Oh hey this blog looks different!

Yes it does! I’ve gotten frustrated at the look, feel, and crunchy aspect of my old template, and refreshed it.

What once was a fork of Clean Blog Jekyll is now a fork of Thinkspace that I’m using as my base remote theme, myrtle.

What I learnt

While some custom themes work well in themselves and expect you to fork them to use them as a template, they don’t work well as remote templates. Because I have separate repos for all my subpages, I need a remote theme else I’d have all the duplicated code.

For thinkspace, I had to move the sass files from the folder defined in _config under sass_dir – assets/scss – to just _sass. That got rid of the issues with not finding files (which I think is because remote-theme doesn’t listen to custom sass folders, but don’t quote me on that.)

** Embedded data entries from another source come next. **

Relaxed structures: RbLiTeCl6

Films of RbLiTeCl6 with (11-20) faces were cut to different thicknesses. Each has the bulk's composition, and bare surfaces. Indices refer to the conventional cell of the ordered crystal (P312). The in-plane lattice was held at the bulk's, and all atoms relaxed.

RbLiTeCl6 (P312), relaxed in HSE06:
{"group": "P312", "cell": {"a": 6.698, "c": 7.371}, "sites": [["Cl", "6l", 0.3737, 0.0056, 0.6978], ["Li", "1d", "1/3", "2/3", 0.5], ["Rb", "1a", 0, 0, 0], ["Te", "1f", "2/3", "1/3", 0.5]]}

The (11-20) surface of RbLiTeCl6 (P312), 6.6 Å film, relaxed in HSE06:
18
Lattice="7.3693 0 0 0 11.6029 0 0 0 18.7342" pbc="T T F"
Cl 5.761 3.332 6.667
Cl 5.307 7.871 6.945
Cl 5.957 11.26 7.193
Te 4.008 9.81 7.574
Li 4.776 1.872 7.926
Cl 2.802 0.404 8.182
Rb 7.004 5.435 8.445
Cl 2.035 8.363 8.36
Cl 2.686 3.865 8.941
Cl 4.683 9.667 9.794
Rb 0.365 11.237 10.289
Cl 5.334 2.562 10.374
Cl 4.567 6.205 10.552
Li 2.594 7.674 10.808
Te 3.361 4.009 11.16
Cl 1.412 5.458 11.541
Cl 2.063 2.07 11.789
Cl 1.609 9.133 12.067

The (11-20) surface of RbLiTeCl6 (P312), 6.6 Å film, relaxed in PBEsol:
18
Lattice="7.294 0 0 0 11.4261 0 0 0 18.7342" pbc="T T F"
Cl 5.821 3.259 6.684
Cl 5.213 7.687 7.043
Cl 5.891 11.113 7.278
Te 3.925 9.657 7.665
Li 4.733 1.866 7.942
Cl 2.712 0.433 8.187
Cl 1.918 8.238 8.41
Rb 6.992 5.342 8.48
Cl 2.736 3.822 8.811
Cl 4.558 9.535 9.923
Cl 5.376 2.525 10.324
Rb 0.302 11.055 10.254
Cl 4.582 6.146 10.547
Li 2.561 7.579 10.793
Te 3.369 3.944 11.069
Cl 1.403 5.4 11.456
Cl 2.081 1.974 11.691
Cl 1.473 8.972 12.05

The (11-20) surface of RbLiTeCl6 (P312), 6.6 Å film, relaxed in r2SCAN:
18
Lattice="7.3446 0 0 0 11.5165 0 0 0 18.7342" pbc="T T F"
Cl 5.787 3.305 6.612
Cl 5.221 7.743 7.12
Cl 5.912 11.159 7.242
Te 3.927 9.732 7.649
Li 4.77 1.869 7.887
Cl 2.721 0.448 8.14
Cl 1.909 8.311 8.439
Rb 7.041 5.343 8.482
Cl 2.802 3.915 8.828
Cl 4.543 9.673 9.906
Cl 5.436 2.553 10.295
Rb 0.303 11.102 10.252
Cl 4.623 6.206 10.594
Li 2.574 7.627 10.848
Te 3.418 3.973 11.085
Cl 1.433 5.401 11.492
Cl 2.124 1.985 11.614
Cl 1.558 9.063 12.123

The (11-20) surface of RbLiTeCl6 (P312), 9.9 Å film, relaxed in HSE06:
27
Lattice="7.3693 0 0 0 11.6029 0 0 0 22.0327" pbc="T T F"
Cl 1.78 10.223 5.087
Cl 3.678 3.161 6.019
Rb 6.709 3.321 6.681
Cl 2.55 7.508 6.986
Te 1.907 9.738 7.402
Cl 4.089 10.474 7.535
Li 3.008 2.363 7.944
Cl 1.189 0.731 7.965
Cl 1.787 4.064 9.337
Cl 4.883 2.334 9.541
Cl 4.823 5.994 9.772
Cl 2.037 9.283 10.045
Rb 0 0.405 11.016
Te 3.685 4.185 11.016
Li 3.685 7.857 11.016
Cl 5.332 9.283 11.988
Cl 2.546 5.994 12.26
Cl 2.486 2.334 12.492
Cl 5.582 4.064 12.696
Cl 6.18 0.731 14.068
Li 4.361 2.363 14.089
Cl 3.281 10.474 14.498
Te 5.462 9.738 14.631
Cl 4.82 7.508 15.047
Rb 0.66 3.321 15.352
Cl 3.691 3.161 16.014
Cl 5.589 10.223 16.946

The (11-20) surface of RbLiTeCl6 (P312), 9.9 Å film, relaxed in PBEsol:
27
Lattice="7.294 0 0 0 11.4261 0 0 0 22.0327" pbc="T T F"
Cl 1.7 9.994 5.117
Cl 3.533 3.302 6.163
Rb 6.521 3.401 6.836
Cl 2.64 7.358 7.104
Te 1.884 9.583 7.458
Cl 4.04 10.46 7.56
Cl 1.014 0.698 7.946
Li 2.867 2.265 7.969
Cl 4.771 2.193 9.527
Cl 1.647 3.858 9.455
Cl 4.745 5.869 9.718
Cl 2.01 9.2 10.097
Rb 0 0.441 11.016
Te 3.647 4.038 11.016
Li 3.647 7.697 11.016
Cl 5.284 9.2 11.935
Cl 2.549 5.869 12.314
Cl 2.523 2.193 12.506
Cl 5.647 3.858 12.578
Cl 6.28 0.698 14.087
Li 4.427 2.265 14.063
Cl 3.254 10.46 14.472
Te 5.41 9.583 14.574
Cl 4.654 7.358 14.929
Rb 0.773 3.401 15.197
Cl 3.761 3.302 15.87
Cl 5.594 9.994 16.916

The (11-20) surface of RbLiTeCl6 (P312), 9.9 Å film, relaxed in r2SCAN:
27
Lattice="7.3446 0 0 0 11.5165 0 0 0 22.0327" pbc="T T F"
Cl 1.794 10.062 5.109
Cl 3.481 3.442 6.172
Rb 6.557 3.501 6.844
Cl 2.578 7.386 7.094
Te 1.88 9.624 7.449
Cl 4.049 10.437 7.615
Cl 1.049 0.708 7.916
Li 2.844 2.327 7.95
Cl 4.766 2.197 9.492
Cl 1.616 3.896 9.508
Cl 4.737 5.891 9.683
Cl 1.984 9.223 10.114
Rb 0 0.491 11.016
Te 3.672 4.064 11.016
Li 3.672 7.77 11.016
Cl 5.36 9.223 11.919
Cl 2.608 5.891 12.35
Cl 2.579 2.197 12.54
Cl 5.728 3.896 12.525
Cl 6.296 0.708 14.117
Li 4.5 2.327 14.083
Cl 3.295 10.437 14.418
Te 5.465 9.624 14.584
Cl 4.766 7.386 14.939
Rb 0.787 3.501 15.189
Cl 3.863 3.442 15.861
Cl 5.551 10.062 16.924
Relaxed structures: MgBe2P2

Films of MgBe2P2 with (11-20) faces were cut to different thicknesses. Each has the bulk's composition, and bare surfaces. The in-plane lattice was held at the bulk's, and all atoms relaxed.

The (11-20) surface of MgBe2P2 (P-3m1), 5.4 Å film, relaxed in HSE06:
15
Lattice="6.1963 0 0 0 6.2941 0 0 0 16.6258" pbc="T T F"
P 1.7 1.089 6.387
P 4.497 5.205 6.387
Mg 0 3.147 6.638
Be 3.766 0.875 6.742
Be 2.43 5.419 6.742
Mg 0 0 8.313
Be 2.286 2.001 8.313
P 4.539 2.154 8.313
P 1.658 4.14 8.313
Be 3.91 4.293 8.313
Be 3.766 0.875 9.884
Be 2.43 5.419 9.884
Mg 0 3.147 9.987
P 1.7 1.089 10.239
P 4.497 5.205 10.239

The (11-20) surface of MgBe2P2 (P-3m1), 5.4 Å film, relaxed in PBEsol:
15
Lattice="6.179 0 0 0 6.2803 0 0 0 16.6258" pbc="T T F"
P 1.686 1.083 6.384
P 4.493 5.197 6.384
Mg 0 3.14 6.631
Be 3.754 0.878 6.742
Be 2.425 5.402 6.742
Mg 0 0 8.313
Be 2.282 1.991 8.313
P 4.523 2.154 8.313
P 1.656 4.126 8.313
Be 3.897 4.289 8.313
Be 3.754 0.878 9.884
Be 2.425 5.402 9.884
Mg 0 3.14 9.995
P 1.686 1.083 10.242
P 4.493 5.197 10.242

The (11-20) surface of MgBe2P2 (P-3m1), 5.4 Å film, relaxed in r2SCAN:
15
Lattice="6.2039 0 0 0 6.3122 0 0 0 16.6258" pbc="T T F"
P 1.701 1.096 6.388
P 4.503 5.216 6.388
Mg 0 3.156 6.639
Be 3.77 0.874 6.733
Be 2.434 5.438 6.733
Mg 0 0 8.313
Be 2.295 2.017 8.313
P 4.548 2.149 8.313
P 1.656 4.163 8.313
Be 3.909 4.295 8.313
Be 3.77 0.874 9.893
Be 2.434 5.438 9.893
Mg 0 3.156 9.987
P 1.701 1.096 10.237
P 4.503 5.216 10.237

The (11-20) surface of MgBe2P2 (P-3m1), 7.3 Å film, relaxed in HSE06:
20
Lattice="6.1963 0 0 0 6.2941 0 0 0 18.4386" pbc="T T F"
P 1.702 1.094 6.383
P 4.494 5.2 6.383
Mg 0 3.147 6.727
Be 3.761 0.881 6.782
Be 2.435 5.413 6.782
Mg 0 0 8.073
Be 2.32 2.09 8.247
Be 3.876 4.205 8.247
P 4.544 2.111 8.335
P 1.652 4.184 8.335
P 1.652 1.037 10.104
P 4.544 5.258 10.104
Be 3.876 1.057 10.192
Be 2.32 5.237 10.192
Mg 0 3.147 10.366
Mg 0 0 11.712
Be 2.435 2.266 11.656
Be 3.761 4.028 11.656
P 4.494 2.053 12.056
P 1.702 4.241 12.056

The (11-20) surface of MgBe2P2 (P-3m1), 7.3 Å film, relaxed in PBEsol:
20
Lattice="6.179 0 0 0 6.2803 0 0 0 18.4386" pbc="T T F"
P 1.696 1.092 6.386
P 4.483 5.188 6.386
Mg 0 3.14 6.72
Be 3.755 0.881 6.791
Be 2.424 5.399 6.791
Mg 0 0 8.086
Be 2.323 2.087 8.25
Be 3.856 4.193 8.25
P 4.537 2.109 8.347
P 1.642 4.172 8.347
P 1.642 1.032 10.092
P 4.537 5.249 10.092
Be 3.856 1.053 10.189
Be 2.323 5.227 10.189
Mg 0 3.14 10.352
Be 2.424 2.259 11.648
Be 3.755 4.021 11.648
Mg 0 0 11.718
P 4.483 2.048 12.053
P 1.696 4.232 12.053

The (11-20) surface of MgBe2P2 (P-3m1), 7.3 Å film, relaxed in r2SCAN:
20
Lattice="6.2039 0 0 0 6.3122 0 0 0 18.4386" pbc="T T F"
P 1.702 1.098 6.383
P 4.502 5.214 6.383
Mg 0 3.156 6.722
Be 3.764 0.881 6.773
Be 2.44 5.431 6.773
Mg 0 0 8.075
Be 2.327 2.101 8.242
Be 3.877 4.211 8.242
P 4.552 2.112 8.33
P 1.652 4.201 8.33
P 1.652 1.044 10.109
P 4.552 5.268 10.109
Be 3.877 1.055 10.197
Be 2.327 5.257 10.197
Mg 0 3.156 10.364
Mg 0 0 11.716
Be 2.44 2.275 11.665
Be 3.764 4.037 11.665
P 4.502 2.058 12.055
P 1.702 4.254 12.055

The (11-20) surface of MgBe2P2 (P-3m1), 9.1 Å film, relaxed in HSE06:
25
Lattice="6.1963 0 0 0 6.2941 0 0 0 20.2515" pbc="T T F"
P 1.699 1.091 6.39
P 4.498 5.203 6.39
Mg 0 3.147 6.681
Be 3.761 0.88 6.766
Be 2.435 5.415 6.766
Mg 0 0 8.138
Be 2.308 2.055 8.28
P 4.542 2.124 8.312
P 1.654 4.171 8.312
Be 3.888 4.24 8.28
Be 3.872 1.017 10.126
P 1.66 1.051 10.126
Mg 0 3.147 10.126
P 4.536 5.243 10.126
Be 2.325 5.277 10.126
P 4.542 2.124 11.94
P 1.654 4.171 11.94
Be 2.308 2.055 11.971
Be 3.888 4.24 11.971
Mg 0 0 12.113
Be 3.761 0.88 13.485
Be 2.435 5.415 13.485
Mg 0 3.147 13.571
P 1.699 1.091 13.862
P 4.498 5.203 13.862

The (11-20) surface of MgBe2P2 (P-3m1), 9.1 Å film, relaxed in PBEsol:
25
Lattice="6.179 0 0 0 6.2803 0 0 0 20.2515" pbc="T T F"
P 1.689 1.088 6.394
P 4.49 5.192 6.394
Mg 0 3.14 6.678
Be 3.752 0.881 6.773
Be 2.427 5.399 6.773
Mg 0 0 8.151
Be 2.305 2.049 8.286
P 4.529 2.121 8.322
P 1.65 4.16 8.322
Be 3.874 4.231 8.286
P 1.645 1.045 10.126
Be 3.849 1.016 10.126
Mg 0 3.14 10.126
P 4.534 5.236 10.126
Be 2.33 5.264 10.126
P 4.529 2.121 11.93
P 1.65 4.16 11.93
Be 2.305 2.049 11.966
Be 3.874 4.231 11.966
Mg 0 0 12.101
Be 3.752 0.881 13.479
Be 2.427 5.399 13.479
Mg 0 3.14 13.573
P 1.689 1.088 13.858
P 4.49 5.192 13.858

The (11-20) surface of MgBe2P2 (P-3m1), 9.1 Å film, relaxed in r2SCAN:
25
Lattice="6.2039 0 0 0 6.3122 0 0 0 20.2515" pbc="T T F"
P 1.699 1.095 6.387
P 4.505 5.217 6.387
Mg 0 3.156 6.675
Be 3.764 0.88 6.754
Be 2.44 5.432 6.754
Mg 0 0 8.134
Be 2.315 2.065 8.275
P 4.551 2.124 8.305
P 1.653 4.188 8.305
Be 3.889 4.247 8.275
Be 3.872 1.017 10.126
P 1.661 1.057 10.126
Mg 0 3.156 10.126
Be 2.332 5.295 10.126
P 4.543 5.255 10.126
P 4.551 2.124 11.946
P 1.653 4.188 11.946
Be 2.315 2.065 11.977
Be 3.889 4.247 11.977
Mg 0 0 12.117
Be 3.764 0.88 13.497
Be 2.44 5.432 13.497
Mg 0 3.156 13.577
P 1.699 1.095 13.865
P 4.505 5.217 13.865

The (11-20) surface of MgBe2P2 (P-3m1), 10.9 Å film, relaxed in HSE06:
30
Lattice="6.1963 0 0 0 6.2941 0 0 0 22.0644" pbc="T T F"
P 1.702 1.094 6.389
P 4.495 5.201 6.389
Mg 0 3.147 6.692
Be 3.763 0.88 6.772
Be 2.434 5.414 6.772
Mg 0 0 8.11
Be 2.313 2.068 8.27
P 4.545 2.118 8.32
P 1.651 4.176 8.32
Be 3.883 4.227 8.27
P 1.66 1.052 10.111
P 4.537 5.243 10.111
Be 3.874 1.034 10.157
Mg 0 3.147 10.188
Be 2.322 5.261 10.157
Mg 0 0 11.876
Be 2.322 2.113 11.908
Be 3.874 4.181 11.908
P 4.537 2.096 11.954
P 1.66 4.199 11.954
P 1.651 1.029 13.745
P 4.545 5.265 13.745
Be 3.883 1.08 13.794
Be 2.313 5.215 13.794
Mg 0 3.147 13.954
Be 2.434 2.267 15.292
Be 3.763 4.027 15.292
Mg 0 0 15.372
P 4.495 2.054 15.676
P 1.702 4.241 15.676

The (11-20) surface of MgBe2P2 (P-3m1), 10.9 Å film, relaxed in PBEsol:
30
Lattice="6.179 0 0 0 6.2803 0 0 0 22.0644" pbc="T T F"
P 1.693 1.092 6.397
P 4.486 5.189 6.397
Mg 0 3.14 6.691
Be 3.755 0.88 6.783
Be 2.424 5.4 6.783
Mg 0 0 8.126
Be 2.314 2.065 8.278
P 4.535 2.115 8.333
P 1.644 4.166 8.333
Be 3.865 4.216 8.278
P 1.649 1.048 10.111
P 4.53 5.232 10.111
Be 3.857 1.031 10.16
Mg 0 3.14 10.187
Be 2.322 5.249 10.16
Mg 0 0 11.878
Be 2.322 2.109 11.904
Be 3.857 4.171 11.904
P 4.53 2.092 11.953
P 1.649 4.188 11.953
P 1.644 1.025 13.731
P 4.535 5.255 13.731
Be 3.865 1.075 13.786
Be 2.314 5.205 13.786
Mg 0 3.14 13.938
Be 2.424 2.26 15.281
Be 3.755 4.02 15.281
Mg 0 0 15.374
P 4.486 2.048 15.667
P 1.693 4.232 15.667

The (11-20) surface of MgBe2P2 (P-3m1), 10.9 Å film, relaxed in r2SCAN:
30
Lattice="6.2039 0 0 0 6.3122 0 0 0 22.0644" pbc="T T F"
P 1.702 1.098 6.384
P 4.502 5.215 6.384
Mg 0 3.156 6.684
Be 3.766 0.88 6.758
Be 2.438 5.432 6.758
Mg 0 0 8.105
Be 2.32 2.078 8.262
P 4.553 2.119 8.31
P 1.651 4.193 8.31
Be 3.884 4.234 8.262
P 1.659 1.056 10.109
P 4.545 5.256 10.109
Be 3.875 1.035 10.156
Mg 0 3.156 10.183
Be 2.329 5.278 10.156
Mg 0 0 11.881
Be 2.329 2.121 11.909
Be 3.875 4.191 11.909
P 4.545 2.1 11.955
P 1.659 4.212 11.955
P 1.651 1.037 13.754
Be 3.884 1.078 13.802
Be 2.32 5.234 13.802
P 4.553 5.276 13.754
Mg 0 3.156 13.96
Be 2.438 2.276 15.306
Be 3.766 4.036 15.306
Mg 0 0 15.381
P 4.502 2.059 15.681
P 1.702 4.254 15.681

I also learnt that while jekyll 4 has features that allow sites to inherit preconfigured defaults, but this is specifically a Jekyll 4 feature. GitHub Pages is still on Jekyll 3, so this feature doesn’t yet work. (Sources: stackoverflow thread, github thread). The (temporary) workaround is to have your theme’s _config.yml in a state where you can easily bulk copy/paste and adjust where needed. Or, you know, not use GitHub Pages and use something like netlify, but for now the copy/paste works for me.